The clock is ticking for the Los Angeles Unified School District (LAUSD) — the second largest in the country. Following a ransomware attack at the beginning of the month, it has now has been given an ultimatum: meet Vice Society's ransom payment demands or have their data released to the public for anyone, including phishers and other cybercriminals, to access.
Brett Callow, a threat analyst for Emsisoft, shared a screen capture of the Vice Society leak site that shows the ransomware group is threatening to publish the goods in just a few days.
"The papers will be published by London time on October 4, 2022 at 12:00 a.m." the notice read.
The district has not provided an update on the types of information the cyberattackers are threatening to release, one district parent told Dark Reading.
"I do wish they'd sent out a notice about what personal information of our kids and ourselves could be included in this planned release," she says. "And whether we could do anything about reducing harm."
LAUSD Refuses to Pay Ransom
The school district acknowledged the attack in a Sept. 5 statement and said it was working with law enforcement to investigate the breach.
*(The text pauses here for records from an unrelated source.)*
According to r2SCAN+rVV10, tetragonal Sr$_3$Ti$_2$O$_7$ (001) on an α-CaF$_2$ (110) substrate, lattice match 2 has an interface separation energy of 0.649 J m-2, a shortest interatomic distance across the interface of 2.43 angstrom and an interface dipole Δ of -0.561 eV.

At the r2SCAN+rVV10 level, Pnma SrZrO3(001) on Pnma LaLuO3(100) shows an interface separation energy of 2.87 J m-2, a shortest interatomic distance across the interface of 2.10 angstrom and an interface dipole Δ of 0.0951 eV.

At the r2SCAN+rVV10 level, fcc nickel (111) on a hexagonal Ta$_4$AlC$_3$ (0001) substrate shows an interface separation energy of 5.41 J m-2, a shortest interatomic distance across the interface of 2.44 angstrom and an interfacial contact potential of 0.222 eV.

According to r2SCAN+rVV10, Fm-3m Pt(111) on Pm-3m LaB6(111) has an interface separation energy of 3.49 J m-2, a shortest interatomic distance across the interface of 2.16 angstrom and an interfacial contact potential of 1.92 eV.

At the r2SCAN+rVV10 level, B1 magnesium oxide (100) on a cubic barium stannate (100) substrate shows an interface separation energy of 2.32 J m-2, a shortest interatomic distance across the interface of 2.12 angstrom and an interface dipole Δ of -0.522 eV.

According to r2SCAN+rVV10, cubic zirconium nitride (100) on a monoclinic lutetium niobate (010) substrate (remark: this method failed a lab check: work of separation) has an interface separation energy of 1.19 J m-2.

At the r2SCAN+rVV10 level, Fm-3m NdSb(100) on P63mc AlN(10-10) (remark: this method failed a lab check: work of separation) shows an interface separation energy of 0.972 J m-2.

According to r2SCAN+rVV10, orthorhombic strontium stannate (010) on a cubic strontium titanate (100) substrate has an interface separation energy of 2.97 J m-2, a shortest interatomic distance across the interface of 1.95 angstrom and an interface dipole Δ of -2.65 eV.

At the r2SCAN+rVV10 level, I4/mcm CsN3(112) on C2/m Ga2O3(100) shows an interface separation energy of 0.688 J m-2, a shortest interatomic distance across the interface of 2.14 angstrom and an interface dipole Δ of -1.98 eV.

According to r2SCAN+rVV10, rhombohedral lanthanum aluminate (0001) on a hexagonal beryllium oxide (0001)A substrate has an interface separation energy of 1.89 J m-2, a shortest interatomic distance across the interface of 1.63 angstrom and an interface dipole Δ of -0.794 eV.

At the r2SCAN+rVV10 level, orthorhombic bismuth tantalate (010) on a M'-type gadolinium tantalate (001) substrate shows an interface separation energy of 0.465 J m-2, a shortest interatomic distance across the interface of 2.59 angstrom and an interface dipole Δ of -0.325 eV.

At the r2SCAN+rVV10 level, P4/nmm ZrSiSe(001) on Fm-3m Cu(111), fit 3 shows an interface separation energy of 1.23 J m-2, a shortest interatomic distance across the interface of 2.35 angstrom and an interfacial contact potential of -0.00274 eV.

According to r2SCAN+rVV10, face-centered cubic platinum (111) on a β-TeO$_3$ (11$\bar{2}$0) substrate, lattice match 2 (remark: this method failed a lab check: work of separation) has an interface separation energy of 2.09 J m-2.

According to r2SCAN+rVV10, fcc copper (100) on a cubic scandium dodecaboride (100) substrate, lattice match 4 has an interface separation energy of 3.40 J m-2, a shortest interatomic distance across the interface of 2.11 angstrom and an interfacial contact potential of -0.518 eV.

At the r2SCAN+rVV10 level, cubic cobalt disilicide (111) on an orthorhombic titanium monosilicide (001) substrate shows an interface separation energy of 3.73 J m-2, a shortest interatomic distance across the interface of 2.30 angstrom and an interfacial contact potential of 1.23 eV.

According to r2SCAN+rVV10, triclinic HZO (001) [baddeleyite (001)] on a ferroelectric orthorhombic hafnium oxide (100) substrate has an interface separation energy of 3.54 J m-2, a shortest interatomic distance across the interface of 2.13 angstrom and an interface dipole Δ of -0.426 eV.

According to r2SCAN+rVV10, hexagonal niobium nitride (10$\bar{1}$0) on a tetragonal tungsten monoboride (112) substrate has an interface separation energy of 2.14 J m-2, a shortest interatomic distance across the interface of 1.55 angstrom and an interfacial contact potential of 0.746 eV.

At the r2SCAN+rVV10 level, hexagonal rhenium (10$\bar{1}$0) on a tetragonal germanium dioxide (100) substrate (remark: this method failed a lab check: work of separation) shows an interface separation energy of 3.61 J m-2.

According to r2SCAN+rVV10, orthorhombic barium iodide (101) on a monoclinic Ag$_2$ZnSiO$_4$ (010) substrate has an interface separation energy of 0.764 J m-2, a shortest interatomic distance across the interface of 2.63 angstrom and an interface dipole Δ of -0.199 eV.

At the r2SCAN+rVV10 level, cubic germanium telluride (100) on a bixbyite dysprosium oxide (110) substrate shows an interface separation energy of 0.883 J m-2, a shortest interatomic distance across the interface of 1.87 angstrom and an interface dipole Δ of 1.78 eV.

According to r2SCAN+rVV10, molybdenum (110) on N-ended tantalum nitride (10$\bar{1}$2) (tungsten carbide type) has a work of interfacial separation per unit area of 3.71 J m-2, an adhesion energy W$_{ad}$ (capped at twice the metal's surface energy) of 3.71 J m-2, a contact angle of 84.2 degrees and an equilibrium interfacial distance d$_0$ of 1.37 angstrom.

According to r2SCAN+rVV10, trigonal tin diselenide (0001) on a cubic thorium dioxide (111) substrate has an interface separation energy of 0.471 J m-2, a shortest interatomic distance across the interface of 3.39 angstrom and an interface dipole Δ of -0.179 eV.

According to r2SCAN+rVV10, tetragonal hafnium dihydride (101) on a tetragonal Mo$_3$B$_2$ (100) substrate has an interface separation energy of 4.14 J m-2, a shortest interatomic distance across the interface of 1.81 angstrom and an interfacial contact potential of -0.818 eV.

According to r2SCAN+rVV10, Cc Cu2SiSe3(010) on P4mm BaTiO3(110) has an interface separation energy of 1.37 J m-2, a shortest interatomic distance across the interface of 1.65 angstrom and an interface dipole Δ of 1.59 eV.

Los Angeles Unified School District superintendent Alberto Carvalho confirmed a ransomware demand was made after the cyberattack was announced, and that the district was not paying up.
"We can confirm that there was a demand made," Carvalho said during a Sept. 20 interview with the Los Angeles Times. "There has been no response to the demand."
At press time, all of the systems used by parents and students are fully functioning, the district parent confirms.
"I'm generally supportive of how the district has handled the breach — they brought in the Feds immediately and stood firm on not paying the ransom," she says. "I could quibble here and there about communication and the actual implementation of the password reset, but all things considered, they've done OK."
The LAUSD hit was part of a series of ransomware attacks against schools by Vice Society, which hoped to capitalize on the busy back-to-school season.
The wave of early September attacks also prompted the Cybersecurity and Infrastructure Agency (CISA) to issue a warning about Vice Society's campaign against educational institutions.